- Problem requirements: From the first line of the data below through the line holding "afterwards, those with", write out each line exactly as it stands.

======== Dataset excerpts ========

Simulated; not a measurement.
{"material": "Fm-3m CaSe(100) on I-42d AgInSe₂(101)", "family": "junctions of semiconductors and insulators", "design": {"substrate": "AgInSe2", "film": "CaSe", "fit": 1}, "method": "One abrupt interface between two stoichiometric slabs in vacuum, at 0 K, with the film strained to the substrate. Indices are on the axes of each space group's standard setting. Each crystal was relaxed beforehand in r²SCAN+rVV10 in VASP. The learned potential PET-MAD ranked its faces and endings, and with D3 chose the arrangement, and but for magnetic metals and some other magnets set the film's thinning and inner displacements and each slab's far face, which DFT holds as they are. r²SCAN+rVV10 in our DFT code (PAW, 480 eV, dipole correction) relaxed up to 6 Å on each side of the interface, and the same atoms of each slab alone, for up to three pairs of endings. The values are those of the pair with the highest work of separation less the cost of its two cuts, which is the potential's less what the bare slabs gain in DFT. Band edges are those of the unstrained bulk crystals in HSE06, plus any spin–orbit shift from r²SCAN in VASP, lined up by the atoms' potentials in each slab's middle, and followed to the interface along any field there.", "check_against_measurements": {"summary": "The valence offsets were compared with published measurements on 103 pairs, whatever face was measured, and the conduction offsets on 40, many of them derived from measured gaps. They were 0.91 and 0.93 eV off (root mean square). Half of the valence offsets were within 0.38 eV, but 19 missed by over 1 eV, and the worst by 3.9 eV. Sorted afterwards, those with 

["O", 0.2855, 0.5647, 0.7263], ["Ga", 0.6537, 0.0059, 0.8931], ["O", 0.8997, 0.7762, 0.5923], ["O", 0.0052, 0.0467, 0.4888], ["O", 0.3492, 0.8945, 0.9717], ["Ga", 0.8775, 0.0298, 0.8228], ["O", 0.3116, 0.3185, 0.7345], ["O", 0.8902, 0.8956, 0.7982], ["Ga", 0.6625, 0.5582, 0.5205], ["O", 0.371, 0.4797, 0.8032], ["O", 0.3954, 0.7542, 0.6826], ["Ga", 0.5365, 0.7634, 0.5069], ["O", 0.7989, 0.0267, 0.557], ["O", 0.3832, 0.2103, 0.6147], ["O", 0.1116, 0.4318, 0.8425], ["O", 0.3789, 0.9923, 0.6443], ["Ga", 0.5712, 0.4269, 0.678], ["O", 0.1876, 0.3695, 0.6037], ["O", 0.9908, 0.9672, 0.6989], ["O", 0.1913, 0.576, 0.5506], ["O", 0.6264, 0.9149, 0.7925], ["O", 0.809, 0.3193, 0.7287], ["Ga", 0.1741, 0.5675, 0.6883], ["O", 0.8187, 0.2219, 0.6363]]}, "definitions": "The barrier for holes is the channel's valence edge less the insulator's, and that for electrons is the insulator's conduction edge less the channel's. By our own rule, the glass's valence edge passes over one filled level for every 20 anions, which in oxides usually puts it 0.2 to 0.7 eV under the highest, and with nitrogen can put it further. Its conduction edge passes over up to as many empty levels that are spread over fewer than ten atoms.", "run_times": ["r²SCAN and HSE06 on the channel's crystal in our DFT code (8 atoms): 279 s on 16 vCPUs (AMD EPYC).", "melt, quench and vibrations of the glass with PET-MAD, 6 runs (105 atoms): 993 to 2,172 s each on 4 vCPUs (AMD EPYC, Intel Xeon).", "r²SCAN relaxation of the glass in our DFT code, 6 runs (105 atoms): 308 to 794 s each on 16 vCPUs (AMD EPYC, Intel Xeon).", "levels of the glass in our DFT code, once with HSE06 and twice with dielectric-dependent PBE0, 6 runs (105 atoms): 303 to 572 s each on 16 vCPUs (AMD EPYC, Intel Xeon).", "melt and quench of the insulator on the channel with PET-MAD, 10 runs (245 atoms): 1,145 to 1,378 s each on 16 vCPUs (AMD EPYC).", "r²SCAN relaxation of the stack in our DFT code, 10 runs (245 atoms): 418 to 848 s each on 16 vCPUs (AMD EPYC, Intel Xeon)."]}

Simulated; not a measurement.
{"material": "amorphous Zr₀.₆Ta₀.₄O₂.₂ on GaAs", "family": "amorphous insulators on silicon, germanium and other cubic channels", "design": {"channel": "GaAs", "host": "Zr", "guest": "Ta", "share": 0.4, "nitrogen": 0}, "what": "one periodic stack of amorphous Zr₀.₆Ta₀.₄O₂.₂ and GaAs(001), with two interfaces", "formula": "Ga48Ta16Zr24As40O100", "method": "A stack is periodic, with two abrupt interfaces on GaAs(001), and has no native oxide, interlayer, hydrogen or fixed charge. Both of the channel's faces end in Ga. The insulator has just enough extra anions to take the electrons of the faces' cut bonds. The insulator was melted and quenched between the faces by the learned potential PET-MAD, with every mass set to 25 u, under restraints that keep the channel whole, its back bonds free of anions, the anions apart and the film unpolarised. Then r²SCAN relaxed it for up to about eight steps at one k-point, with the channel's inner planes held, and lined up the two sides by the potentials at their atoms. The insulator's edges are medians over 6 cells of the glass alone, which PET-MAD quenched and r²SCAN relaxed. They are from PBE0 with 1/ε∞ of exact exchange, in one snapshot of PET-MAD's zero-point and 300 K vibrations. The channel's edges are HSE06's at r²SCAN's lattice, with the valence edge raised as spin–orbit coupling raises r²SCAN's. The code is our DFT code, but for the channel's lattice and spin–orbit shift and the glass's ε∞, which are VASP's.", "check_against_measurements": {"summary": "This method failed its check, against internal photoemission from one group on 12 channels and photoemission from seven groups on silicon. Between channels, a change in the insulator's conduction edge over the channel's valence edge was 0.68 eV off (root mean square), where 0.5 was allowed and predicting no change gives 0.70. A change of insulator was 0.69 eV off for electrons, against 0.64, and 0.87 for holes, against 0.92. Without silica, both were about twice as far off as predicting no change. Against internal photoemission, the conduction edges of insulators other than silica lay 0.5 eV too low on silicon, on average, and 0.5 eV too high on germanium. Barriers for holes were 0.7 eV too high on average, and Al₂O₃'s and HfO₂'s on silicon 0.9 to 2.3 eV too high. Nine of the alloy channels weren't compared, SiGe among them. The channel's gap, which the barrier for electrons subtracts, is unchecked, as are the density, the permittivity and the bonds.", "properties": {}}, "caveats": ["The potential feels no long-range field, and it sets where the ions near the interface end up, and so the interface's dipole. Melting eight pairs again in r²SCAN moved their mean barriers by up to 0.7 eV, and the standard errors leave that out.", "A stack has a gap if r²SCAN gives it over 0.3 eV at its one k-point. The others are averaged in, and the mean is unsound if they are the majority.", "By our own rule, a cell is partly crystallised if its cations' strongest Bragg peak is over half a perfect crystal's. Glassy ones have 0.15 to 0.4 of it, and some lie between.", "The hybrid's gaps of these glasses can miss those of real films by about 2 eV either way. Silica's is 9.9 eV against a measured 8.9 (Afanas'ev and Stesmans, 2000)."], "this_stack": {"electron_barrier_ev": 1.601, "hole_barrier_ev": 2.655, "r2scan_gap_at_one_k_point_ev": 1.704}, "mean_of_all_stacks": {"electron_barrier_ev": 1.316, "hole_barrier_ev": 2.94, "percent_with_a_gap": 100.0}, "partly_crystallised": false, "strongest_bragg_peak_of_the_cations": 0.312, "mean_atom_of_the_channel_faces": {"bonds_to_insulator_anions": 2.125, "bonds_to_insulator_cations": 0.0, "bonds_along_the_face": 0.0, "share_with_under_four_bonds": 0.125}, "largest_force_left_ev_angstrom": 0.4, "quench_ps": 13.8, "structure_from_learned_potential": {"lattice_angstrom": [[11.336, 0.0, 0.0], [0.0, 11.336, 0.0], [0.0, 0.0, 31.17]], "sites_fractional": [["Ga", 0.0489, 0.0351, 0.4676], ["Ga", 0.244, 0.2481, 0.4528], ["Ga", 0.9729, 0.4836, 0.4521], ["Ga", 0.2812, 0.7784, 0.4626], ["Ga", 0.4828, 0.9817, 0.4556], ["Ga", 0.7612, 0.2637, 0.4493], ["Ga", 0.4595, 0.4526, 0.4587], ["Ga", 0.729, 0.7168, 0.4434], ["As", 0.1178, 0.3748, 0.4093], ["As", 0.3766, 0.122, 0.4098], ["As", 0.1348, 0.8842, 0.4153], ["As", 0.3708, 0.6193, 0.4167], ["As", 0.6156, 0.3739, 0.4079], ["As", 0.8844, 0.116, 0.4161], ["As", 0.6234, 0.8749, 0.4097], ["As", 0.8828, 0.6257, 0.4038], ["Ga", 0.9967, 0.2463, 0.365], ["Ga", 0.2501, 0.9999, 0.3644], ["Ga", 0.0108, 0.7604, 0.3646], ["Ga", 0.247, 0.5022, 0.3659], ["Ga", 0.4982, 0.2456, 0.363], ["Ga", 0.7546, 0.001, 0.3655], ["Ga", 0.4953, 0.7431, 0.3657], ["Ga", 0.7466, 0.4988, 0.3624], ["As", 0.125, 0.125, 0.3182], ["As", 0.375, 0.375, 0.3182], ["As", 0.125, 0.625, 0.3182], ["As", 0.375, 0.875, 0.3182], ["As", 0.625, 0.125, 0.3182], ["As", 0.875, 0.375, 0.3182], ["As", 0.625, 0.625, 0.3182], ["As", 0.875, 0.875, 0.3182], ["Ga", 0.0, 0.0, 0.2728], ["Ga", 0.25, 0.25, 0.2728], ["Ga", 0.0, 0.5, 0.2728], ["Ga", 0.25, 0.75, 0.2728], ["Ga", 0.5, 0.0, 0.2728], ["Ga", 0.75, 0.25, 0.2728], ["Ga", 0.5, 0.5, 0.2728], ["Ga", 0.75, 0.75, 0.2728], ["As", 0.125, 0.375, 0.2273], ["As", 0.375, 0.125, 0.2273], ["As", 0.125, 0.875, 0.2273], ["As", 0.375, 0.625, 0.2273], ["As", 0.625, 0.375, 0.2273], ["As", 0.875, 0.125, 0.2273], ["As", 0.625, 0.875, 0.2273], ["As", 0.875, 0.625, 0.2273], ["Ga", 0.0, 0.25, 0.1818], ["Ga", 0.25, 0.0, 0.1818], ["Ga", 0.0, 0.75, 0.1818], ["Ga", 0.25, 0.5, 0.1818], ["Ga", 0.5, 0.25, 0.1818], ["Ga", 0.75, 0.0, 0.1818], ["Ga", 0.5, 0.75, 0.1818], ["Ga", 0.75, 0.5, 0.1818], ["As", 0.125, 0.125, 0.1364], ["As", 0.375, 0.375, 0.1364], ["As", 0.125, 0.625, 0.1364], ["As", 0.375, 0.875, 0.1364], ["As", 0.625, 0.125, 0.1364], ["As", 0.875, 0.375, 0.1364], ["As", 0.625, 0.625, 0.1364], ["As", 0.875, 0.875, 0.1364], ["Ga", 0.9993, 0.0047, 0.0921], ["Ga", 0.2484, 0.2556, 0.0865], ["Ga", 0.9963, 0.4989, 0.0906], ["Ga", 0.2497, 0.754, 0.0896], ["Ga", 0.4968, 0.0082, 0.0869], ["Ga", 0.751, 0.25, 0.0888], ["Ga", 0.4913, 0.5051, 0.0891], ["Ga", 0.7451, 0.7564, 0.0914], ["As", 0.1173, 0.3862, 0.0406], ["As", 0.3764, 0.1381, 0.0368], ["As", 0.1201, 0.885, 0.0458], ["As", 0.3739, 0.6376, 0.0422], ["As", 0.6241, 0.3821, 0.0443], ["As", 0.8873, 0.1287, 0.0432], ["As", 0.6302, 0.8816, 0.0428], ["As", 0.875, 0.6349, 0.0483], ["Ga", 0.0241, 0.2389, 0.9918], ["Ga", 0.2275, 0.0163, 0.9964], ["Ga", 0.9982, 0.7539, 0.0005], ["Ga", 0.2091, 0.5504, 0.9984], ["Ga", 0.514, 0.2735, 0.9888], ["Ga", 0.7914, 0.9737, 1.0], ["Ga", 0.5102, 0.76, 0.9926], ["Ga", 0.7356, 0.533, 0.0042], ["O", 0.5708, 0.1578, 0.9492], ["O", 0.4745, 0.619, 0.6808], ["Ta", 0.3306, 0.1147, 0.5824], ["Ta", 0.3126, 0.8043, 0.923], ["O", 0.0574, 0.5145, 0.8042], ["Zr", 0.7218, 0.005, 0.8266], ["Zr", 0.14, 0.5959, 0.7481], ["O", 0.1518, 0.0615, 0.602], ["O", 0.2171, 0.6624, 0.8068], ["O", 0.3392, 0.0799, 0.6439], ["O", 0.26, 0.2651, 0.5781], ["Zr", 0.4693, 0.4595, 0.7188], ["O", 0.7729, 0.8239, 0.7937], ["Ta", 0.1206, 0.6275, 0.5404], ["O", 0.5708, 0.1023, 0.6687], ["Zr", 0.739, 0.4194, 0.7966], ["Ta", 0.4992, 0.0187, 0.9258], ["Zr", 0.3705, 0.3912, 0.5519], ["O", 0.3977, 0.8893, 0.8821], ["O", 0.4159, 0.1267, 0.7839], ["O", 0.8709, 0.8958, 0.7297], ["O", 0.6756, 0.2638, 0.5033], ["O", 0.2103, 0.9239, 0.9438], ["O", 0.4825, 0.6676, 0.8154], ["O", 0.4153, 0.8537, 0.4838], ["O", 0.0819, 0.8645, 0.6382], ["O", 0.6374, 0.6449, 0.9722], ["O", 0.5516, 0.0323, 0.5058], ["Zr", 0.8549, 0.5463, 0.6167], ["O", 0.377, 0.3943, 0.7822], ["Zr", 0.3575, 0.5443, 0.8153], ["Zr", 0.0888, 0.1016, 0.7973], ["Zr", 0.5153, 0.8617, 0.5489], ["O", 0.6297, 0.7087, 0.8832], ["O", 0.9334, 0.6913, 0.6519], 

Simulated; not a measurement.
{"formula": "HfZrO4", "space_group": "P2_1", "property": "a dopant's or impurity's charge states, levels and formation energy", "of": {"defect": "N on O's site", "site": ["O", "2a", 0.428, 0.1385, 0.3663]}, "series": ["Guests on O's site in HfZrO4 (P2_1)", "N on O's site in different crystals"], "results": {"r²SCAN": {"method": {"name": "r²SCAN supercell at one k-point, searched from several starting structures in PBEsol, corrected for its size, and set against HSE06's band edges, with the energies of the states that are stable or nearly so from a larger supercell of 192 atoms", "program": "VASP 6.6.1 for the supercells and the alignment of the band edges, and our DFT code for the host's permittivities, gap in HSE06 and competing phases, with our own scripts for the search, the relaxations and the size correction", "known_error": "As it's run here, 23 levels of single acceptors were 0.20 eV from measured ones on average, or 48% of their mean depth, and mostly too deep. It gave no value for 1 more, which may be the harder ones. The tests of the method as it's run here weren't blind: the calculation, and our rules for which values count, were refined after results on those cases had been seen, though nothing was fitted to them. With earlier builds and no larger supercell, a blind test missed our pass mark on 15 acceptors, whose depths were 0.20 eV from measured ones on average (75% of the mean depth), and mostly too large. Formation energies were checked only for 8 interstitial 3d metals in Si, and were 0.43 eV (16%) from measured ones on average, and mostly too low.", "formation_energies": "They are VASP's, all raised by 0.04 eV, which is our DFT code's difference from it on single points at a charge of −1, each with its own elements. That is because VASP's PAW files here are lighter. At a charge of +5 the shifted energy still lies about 0.33 eV above our DFT code's."}, "values": {"host_band_gap_in_HSE06_eV": 5.71, "stable_charges": [5, 4, 3, 2, 1, 0, -1], "further_charges_may_be_stable": true, "transition_levels": [{"charges": "+5/+4", "above_valence_band_eV": 0.09, "below_conduction_band_eV": 5.61}, {"charges": "+4/+3", "above_valence_band_eV": 0.89, "below_conduction_band_eV": 4.81}, {"charges": "+3/+2", "above_valence_band_eV": 1.44, "below_conduction_band_eV": 4.27}, {"charges": "+2/+1", "above_valence_band_eV": 1.61, "below_conduction_band_eV": 4.09}, {"charges": "+1/0", "above_valence_band_eV": 1.66, "below_conduction_band_eV": 4.04}, {"charges": "0/-1", "above_valence_band_eV": 2.19, "below_conduction_band_eV": 3.52}], "formation_energy_with_fermi_level_at_valence_band_top_eV": {"+5": -3.47, "+4": -3.38, "+3": -2.49, "+2": -1.05, "+1": 0.56, "0": 2.23, "-1": 4.42}, "formation_energy_with_fermi_level_in_mid_gap_eV": 1.56, "growth_for_these_energies": {"favours_the_defect": "most", "chemical_potentials_from_elements_at_0_K_eV": {"N": -1.03, "O": -4.13}, "in_equilibrium_with": ["the phases into which the crystal would decompose, in its place", "N₂ gas at 1000 K and 1 bar", "solid Hf₃O₃N₂ from our own calculations", "solid HfO₂ from the Materials Project"]}, "unpaired_electrons": {"+5": 0, "+4": 1, "+3": 0, "+2": 1, "+1": 0, "0": 1, "-1": 0}, "capture_of_a_carrier": {"charge_before": 0, "captures": "electron", "zero_phonon_line_eV": 3.52, "relaxation_energy_eV": 1.05, "mean_phonon_energy_meV": 54, "huang_rhys_factor": 19.5, "classical_barrier_to_nonradiative_capture_eV": 1.44, "emission_peak_if_radiative_eV": 2.46, "emission_width_at_300_K_eV": 0.64}}, "bader_charges": {"method": "Bader's partition of r²SCAN's density in our DFT code, on VASP's structures and spins, in units of e. They are usually much smaller than formal charges.", "by_the_cell's_charge": {"+5": {"guest": 0.37, "atom_that_it_replaces": -1.34, "nearest_neighbours": [{"element": "O", "count": 2, "mean_charge": -0.71, "in_the_perfect_crystal": -1.35}]}, "+4": {"guest": 0.05, "atom_that_it_replaces": -1.34, "nearest_neighbours": [{"element": "O", "count": 2, "mean_charge": -0.79, "in_the_perfect_crystal": -1.35}]}, "+3": {"guest": -0.26, "atom_that_it_replaces": -1.34, "nearest_neighbours": [{"element": "O", "count": 2, "mean_charge": -0.9, "in_the_perfect_crystal": -1.35}]}, "+2": {"guest": -0.51, "atom_that_it_replaces": -1.34, "nearest_neighbours": [{"element": "O", "count": 1, "mean_charge": -0.87, "in_the_perfect_crystal": -1.36}]}, "+1": {"guest": -1.0, "atom_that_it_replaces": -1.34, "nearest_neighbours": [{"element": "O", "count": 1, "mean_charge": -0.94, "in_the_perfect_crystal": -1.36}]}, "0": {"guest": -1.27, "atom_that_it_replaces": -1.34, "nearest_neighbours": [{"element": "Hf", "count": 1, "mean_charge": 2.7, "in_the_perfect_crystal": 2.74}, {"element": "Zr", "count": 2, "mean_charge": 2.65, "in_the_perfect_crystal": 2.69}]}, "−1": {"guest": -1.67, "atom_that_it_replaces": -1.34, "nearest_neighbours": [{"element": "Hf", "count": 1, "mean_charge": 2.67, "in_the_perfect_crystal": 2.74}, {"element": "Zr", "count": 2, "mean_charge": 2.61, "in_the_perfect_crystal": 2.69}]}}}, "second_code": {"method": "Our DFT code repeated the stable states in r²SCAN as single points on VASP's structures and spins, with its own PAW files and its own energies of the elements. It then searched each for a lower electronic state, with the spin free and the atoms held. The structures, the band edges, any change in a larger supercell and any hydrogen-like estimate are taken from the first calculation, so those aren't checked.", "levels_above_valence_band": {"(+5/+4)": {"VASP_eV": 0.09, "dft_eV": 0.2, "difference_as_percent_of_the_gap": 1.9}, "(+4/+3)": {"VASP_eV": 0.89, "dft_eV": 0.97, "difference_as_percent_of_the_gap": 1.4}, "(+3/+2)": {"VASP_eV": 1.44, "dft_eV": 1.51, "difference_as_percent_of_the_gap": 1.2}, "(+2/+1)": {"VASP_eV": 1.61, "dft_eV": 1.68, "difference_as_percent_of_the_gap": 1.2}, "(+1/0)": {"VASP_eV": 1.66, "dft_eV": 1.66, "difference_as_percent_of_the_gap": -0.1}, "(0/−1)": {"VASP_eV": 2.19, "dft_eV": 2.19, "difference_as_percent_of_the_gap": 0.1}}, "formation_energy_from_the_elements_in_mid_gap": {"VASP_eV": 4.63, "dft_eV": 4.67, "difference_as_percent": 0.8}, "search_by_charge": {"+5": "It found no state more than 0.05 eV lower.", "+4": "It found no state more than 0.05 eV lower.", "+3": "It found no state more than 0.05 eV lower.", "+2": "It found no state more than 0.05 eV lower.", "+1": "It found no state more than 0.05 eV lower.", "0": "It found no state more than 0.05 eV lower.", "−1": "It found no state more than 0.05 eV lower."}}, "g0w0": {"method": "Our DFT code ran G₀W₀ from r²SCAN, without spin–orbit coupling, on the host's own cell, with a k-mesh of 3×3×3, and on the defect's closed shells, with the supercell's 96 sites and one k-point. A closed shell's quasiparticle gives the level with the atoms held, and our own code corrects that for the cell's size, taking its charge as a point. VASP's energy of the relaxation that follows is added where an electron leaves, and subtracted where one arrives. A level that takes several electrons at once is the mean of its steps. These levels weren't converged in the cell's size or checked against measurements, and a d or f level can depend strongly on the functional from which G₀W₀ starts.", "host's_gap_eV": 6.01, "levels": {"(+5/+4)": {"r²SCAN's_level_as_percent_of_HSE06's_gap": 2, "G₀W₀'s_level_above_its_valence_band_eV": 0.09, "as_percent_of_its_gap": 2, "steps": [{"from_charge": 5, "to_charge": 4, "G₀W₀'s_level_with_the_atoms_held_eV": 2.06, "r²SCAN's_relaxation_energy_eV": 1.73, "change_in_a_larger_supercell_eV": -0.24}]}, "(+4/+3)": {"r²SCAN's_level_as_percent_of_HSE06's_gap": 16, "G₀W₀'s_level_above_its_valence_band_eV": 0.64, "as_percent_of_its_gap": 11, "steps": [{"from_charge": 3, "to_charge": 4, "G₀W₀'s_level_with_the_atoms_held_eV": -0.1, "r²SCAN's_relaxation_energy_eV": 0.88, "change_in_a_larger_supercell_eV": -0.13}]}, "(+3/+2)": {"r²SCAN's_level_as_percent_of_HSE06's_gap": 25, "G₀W₀'s_level_above_its_valence_band_eV": 1.7, "as_percent_of_its_gap": 28, "steps": [{"from_charge": 3, "to_charge": 2, "G₀W₀'s_level_with_the_atoms_held_eV": 5.2, "r²SCAN's_relaxation_energy_eV": 3.43, "change_in_a_larger_supercell_eV": -0.07}]}, "(+2/+1)": {"r²SCAN's_level_as_percent_of_HSE06's_gap": 28, "G₀W₀'s_level_above_its_valence_band_eV": 1.57, "as_percent_of_its_gap": 26, "steps": [{"from_charge": 1, "to_charge": 2, "G₀W₀'s_level_with_the_atoms_held_eV": 0.48, "r²SCAN's_relaxation_energy_eV": 1.06, "change_in_a_larger_supercell_eV": 0.03}]}, "(+1/0)": {"r²SCAN's_level_as_percent_of_HSE06's_gap": 29, "G₀W₀'s_level_above_its_valence_band_eV": 2.01, "as_percent_of_its_gap": 33, "steps": [{"from_charge": 1, "to_charge": 0, "G₀W₀'s_level_with_the_atoms_held_eV": 5.61, "r²SCAN's_relaxation_energy_eV": 3.62, "change_in_a_larger_supercell_eV": 0.02}]}, "(0/−1)": {"r²SCAN's_level_as_percent_of_HSE06's_gap": 38, "G₀W₀'s_level_above_its_valence_band_eV": 2.22, "as_percent_of_its_gap": 37, "steps": [{"from_charge": -1, "to_charge": 0, "G₀W₀'s_level_with_the_atoms_held_eV": 1.17, "r²SCAN's_relaxation_energy_eV": 1.06, "change_in_a_larger_supercell_eV": -0.01}]}}}}, "HSE06": {"method": {"name": "HSE06 supercell at one k-point, with the atoms relaxed from where r²SCAN left them after a search in PBEsol, and corrected for its size, with r²SCAN's changes of energy in a larger supercell of 192 atoms", "program": "Our DFT code, after the semilocal runs in VASP 6.6.1, with our own scripts for the search, the relaxations and the size correction", "known_error": "As it's run here, 22 levels of single acceptors were 0.12 eV from measured ones on average, or 29% of their mean depth. It gave no value for 2 more, which may be the harder ones. The tests of the method as it's run here weren't blind: the calculation, and our rules for which values count, were refined after results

========

- Final answer:
Simulated; not a measurement.
{"material": "Fm-3m CaSe(100) on I-42d AgInSe₂(101)", "family": "junctions of semiconductors and insulators", "design": {"substrate": "AgInSe2", "film": "CaSe", "fit": 1}, "method": "One abrupt interface between two stoichiometric slabs in vacuum, at 0 K, with the film strained to the substrate. Indices are on the axes of each space group's standard setting. Each crystal was relaxed beforehand in r²SCAN+rVV10 in VASP. The learned potential PET-MAD ranked its faces and endings, and with D3 chose the arrangement, and but for magnetic metals and some other magnets set the film's thinning and inner displacements and each slab's far face, which DFT holds as they are. r²SCAN+rVV10 in our DFT code (PAW, 480 eV, dipole correction) relaxed up to 6 Å on each side of the interface, and the same atoms of each slab alone, for up to three pairs of endings. The values are those of the pair with the highest work of separation less the cost of its two cuts, which is the potential's less what the bare slabs gain in DFT. Band edges are those of the unstrained bulk crystals in HSE06, plus any spin–orbit shift from r²SCAN in VASP, lined up by the atoms' potentials in each slab's middle, and followed to the interface along any field there.", "check_against_measurements": {"summary": "The valence offsets were compared with published measurements on 103 pairs, whatever face was measured, and the conduction offsets on 40, many of them derived from measured gaps. They were 0.91 and 0.93 eV off (root mean square). Half of the valence offsets were within 0.38 eV, but 19 missed by over 1 eV, and the worst by 3.9 eV. Sorted afterwards, those with 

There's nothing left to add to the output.